Talking about the current cinematic climate, Frakes said:

“Movies are tough! Even JJ [Abrams] can’t get this fourth movie off the ground. All those wonderful rumors? Noah Hawley was attached to a Star Trek movie, and Quentin was toying with people’s emotions about doing a movie. If those two names can’t get a f—in movie made, I don’t know. TV is the future, it seems to me.”

-Jonathan Frakes, SFX Magazine

Jonathan Frakes should know a thing or two about the difficulty of making Star Trek movies, considering he not only starred in four of them, but directed two. In fact, while he made his directorial bones helming individual episodes of Trek series like The Next Generation, Deep Space Nine, and Voyager, Frakes’ feature directorial debut was on 1996’s Star Trek: First Contact, which would prove to be the most commercially successful film of the franchise until 2009’s Star Trek. He also directed and starred in the 1998 follow-up to First Contact, Star Trek: Insurrection.

jonathan frakes star trek movies
Data (Brent Spiner) checking the accuracy of Will Riker’s (Jonathan Frakes) “smooth as an android’s bottom” claim in Star Trek: Insurrection (1998)

It’s difficult to dismiss his point about television being “the future.” While, as Jonathan Frakes points out, the fourth of the Kelvin Timeline Star Trek movies has failed to materialize in spite of the efforts of influential and acclaimed filmmakers, on television there has never been more Trek. When Star Trek: Strange New Worlds debuted last summer, it marked the first time there were five series in the franchise — along with Discovery, Picard, Lower Decks, and Prodigy — running concurrently.

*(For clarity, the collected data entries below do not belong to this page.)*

Learned estimates of DFT results for possibly hypothetical materials (not simulated directly):

When C2/m SrBi2O4(100) on P-4m2 AlInAs2(112) [zincblende (110)] is calculated with ML-r²SCAN+rVV10 with HSE06 band edges, the conduction band offset E$_{c}$(SrBi$_{2}$O$_{4}$) − E$_{c}$(AlInAs$_{2}$) is 0.37 eV.
When R-3c Cr2O3(01-12) on Pmn21 AgCu2PS4(010) is calculated with ML-r²SCAN+rVV10 with HSE06 band edges, the conduction band offset E$_{c}$(Cr$_{2}$O$_{3}$) − E$_{c}$(AgCu$_{2}$PS$_{4}$) is 0.94 eV.
We ran ML-r²SCAN+rVV10 with HSE06 band edges on the tetragonal GeO$_{2}$(100)/BaO(100) interface and found that its conduction band offset E$_{c}$(GeO$_{2}$) − E$_{c}$(BaO) is -2.74 eV.
We ran ML-r²SCAN+rVV10 with HSE06 band edges on the Rb$_{2}$O(111)/ZrSe$_{2}$(0001) interface, coincidence cell 2 and found that its conduction band offset E$_{c}$(Rb$_{2}$O) − E$_{c}$(ZrSe$_{2}$) is 1.77 eV.
We ran ML-r²SCAN+rVV10 with HSE06 band edges on Pn-3m SiC2N4(100) on I23 Bi12SiO20(100) and found that its conduction band offset E$_{c}$(SiC$_{2}$N$_{4}$) − E$_{c}$(Bi$_{12}$SiO$_{20}$) is 2.04 eV.
We ran ML-r²SCAN+rVV10 with HSE06 band edges on the PbSe(110)/InSb(110) interface and found that its conduction band offset E$_{c}$(PbSe) − E$_{c}$(InSb) is -0.12 eV.
When the Sr$_{2}$Ta$_{2}$O$_{7}$(010)/ZnSe(110) interface is calculated with ML-r²SCAN+rVV10 with HSE06 band edges, the conduction band offset E$_{c}$(Sr$_{2}$Ta$_{2}$O$_{7}$) − E$_{c}$(ZnSe) is -0.69 eV.
We ran ML-r²SCAN+rVV10 with HSE06 band edges on the Ag$_{2}$GeO$_{3}$(001)/Mg$_{2}$Sn(111) interface, coincidence cell 3 and found that its conduction band offset E$_{c}$(Ag$_{2}$GeO$_{3}$) − E$_{c}$(Mg$_{2}$Sn) is -0.21 eV.
When the KHoS$_{2}$(0001)/TaBO$_{4}$(100) interface, coincidence cell 2 is calculated with ML-r²SCAN+rVV10 with HSE06 band edges (remark: 4f levels left out), the conduction band offset E$_{c}$(KHoS$_{2}$) − E$_{c}$(TaBO$_{4}$) is 2.48 eV.
We ran ML-r²SCAN+rVV10 with HSE06 band edges on the SrF$_{2}$(111)/CaMoO$_{4}$(101) interface and found that its conduction band offset E$_{c}$(SrF$_{2}$) − E$_{c}$(CaMoO$_{4}$) is 2.16 eV.
We ran ML-r²SCAN+rVV10 with HSE06 band edges on the MgRh$_{2}$O$_{4}$(100)/Cu$_{3}$TaS$_{4}$(100) interface and found that its conduction band offset E$_{c}$(MgRh$_{2}$O$_{4}$) − E$_{c}$(Cu$_{3}$TaS$_{4}$) is 0.19 eV.
When the BaS(100)/hexagonal GaN(10-10) interface is calculated with ML-r²SCAN+rVV10 with HSE06 band edges, the conduction band offset E$_{c}$(BaS) − E$_{c}$(GaN) is -0.21 eV.
When Fm-3m CaS(100) on 6H SiC(10-10) is calculated with ML-r²SCAN+rVV10 with HSE06 band edges, the conduction band offset E$_{c}$(CaS) − E$_{c}$(SiC) is -0.29 eV.
We ran ML-r²SCAN+rVV10 with HSE06 band edges on the LiCl(100)/WO$_{3}$(001) interface and found that its conduction band offset E$_{c}$(LiCl) − E$_{c}$(WO$_{3}$) is 5.98 eV.
When Pnnm PtO2(010) on P213 FeSi(100), fit 3 is calculated with ML-r²SCAN+rVV10 with HSE06 band edges, the conduction band offset E$_{c}$(PtO$_{2}$) − E$_{c}$(FeSi) is 0.33 eV.
When the Sb$_{2}$Se$_{3}$(100)/MgBr$_{2}$(0001) interface is calculated with ML-r²SCAN+rVV10 with HSE06 band edges, the conduction band offset E$_{c}$(Sb$_{2}$Se$_{3}$) − E$_{c}$(MgBr$_{2}$) is -1.65 eV.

Sure, that might make you think Paramount has over-saturated the market with Trek, but it isn’t just the quantity of Trek out there, but the quality. Shows like Discovery and Picard have proven divisive among the fandom narratively, but visually the effects in just about any single episode of Discovery or Strange New Worlds are as impressive as, or in some cases more impressive than, anything we’ve seen in a Trek movie. What would be the point of paying to see a Star Trek movie when you can just subscribe to Paramount+ and wait for the next episode?

Whether or not Jonathan Frakes is right about his bleak outlook on the future of Star Trek movies, the franchise itself is far from done putting out content. The third and final season of Star Trek: Picard debuts on Paramount+ on Thursday, February 16. No firm premiere dates have been announced yet, but Season 2 of Strange New Worlds and Season 5 of Discovery are also expected to arrive this year.